___ DOCUMENT EXTRACT

27 June 2021

Cheap interpreter, part 2: tree-walking

Last week I described the general structure of an interpreter, and gave a cursory introduction to parsing. From this point on, I will simply assume I am starting with a parse tree, and ignore how it was produced.

This series is based on Neil Mitchell's talk "Cheaply writing a fast interpeter". The talk compares a number of approaches to writing an interpreter and tries to find a good balance between complexity and interpreter overhead.

The following topics, while important, are out of scope:

  • Parsing. We're assuming we start with a parse tree.
  • Producing assembly code: the definition of "cheap" that Neil uses in the talk is "maintainers are not required to know another language" (specifically assembly).
  • Semantic optimizations (constant folding, algebraic transformations, etc.). The goal is to compare the interpretation overhead of various approaches, and semantic optimizations are considered orthogonal to that.
  • JIT is not explicitly excluded in the talk, but it is completely absent. This is probably also a consequence of the "cheap" constraint.

______

*TRY IT*
From the blog post on tree-walking interpreters, list the topics that its bulleted list gives under the words "out of scope".

___ ENTRIES PROVIDED

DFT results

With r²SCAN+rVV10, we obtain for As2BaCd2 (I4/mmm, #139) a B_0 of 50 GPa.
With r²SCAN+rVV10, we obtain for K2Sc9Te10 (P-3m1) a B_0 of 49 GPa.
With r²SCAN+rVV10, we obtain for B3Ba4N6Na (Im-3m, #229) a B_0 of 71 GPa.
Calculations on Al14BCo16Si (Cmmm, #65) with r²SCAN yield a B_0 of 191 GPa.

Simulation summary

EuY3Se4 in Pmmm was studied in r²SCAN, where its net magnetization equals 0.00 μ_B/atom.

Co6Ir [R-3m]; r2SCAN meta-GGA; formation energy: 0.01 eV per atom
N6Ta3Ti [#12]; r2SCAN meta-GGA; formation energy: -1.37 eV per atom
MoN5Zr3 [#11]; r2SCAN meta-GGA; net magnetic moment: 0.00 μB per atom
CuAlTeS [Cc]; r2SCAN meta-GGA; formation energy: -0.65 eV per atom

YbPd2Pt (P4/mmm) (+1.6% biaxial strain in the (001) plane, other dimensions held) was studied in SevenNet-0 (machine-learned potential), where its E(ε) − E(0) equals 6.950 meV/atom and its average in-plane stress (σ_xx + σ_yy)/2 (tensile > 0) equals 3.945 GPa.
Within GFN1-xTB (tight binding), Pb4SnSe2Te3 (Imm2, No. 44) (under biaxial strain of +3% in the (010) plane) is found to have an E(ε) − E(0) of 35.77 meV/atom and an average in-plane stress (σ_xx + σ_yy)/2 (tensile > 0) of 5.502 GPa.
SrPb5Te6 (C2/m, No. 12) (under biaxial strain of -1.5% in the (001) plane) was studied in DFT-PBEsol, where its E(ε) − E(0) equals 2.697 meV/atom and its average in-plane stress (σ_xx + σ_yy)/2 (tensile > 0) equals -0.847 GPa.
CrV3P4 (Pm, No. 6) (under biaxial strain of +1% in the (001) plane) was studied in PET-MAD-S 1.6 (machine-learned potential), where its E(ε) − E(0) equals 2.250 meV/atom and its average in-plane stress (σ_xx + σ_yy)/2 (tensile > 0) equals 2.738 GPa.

______

*EXERCISE ANSWER*
- Parsing
- Producing assembly code
- Semantic optimizations (constant folding, algebraic transformations, etc.)
- JIT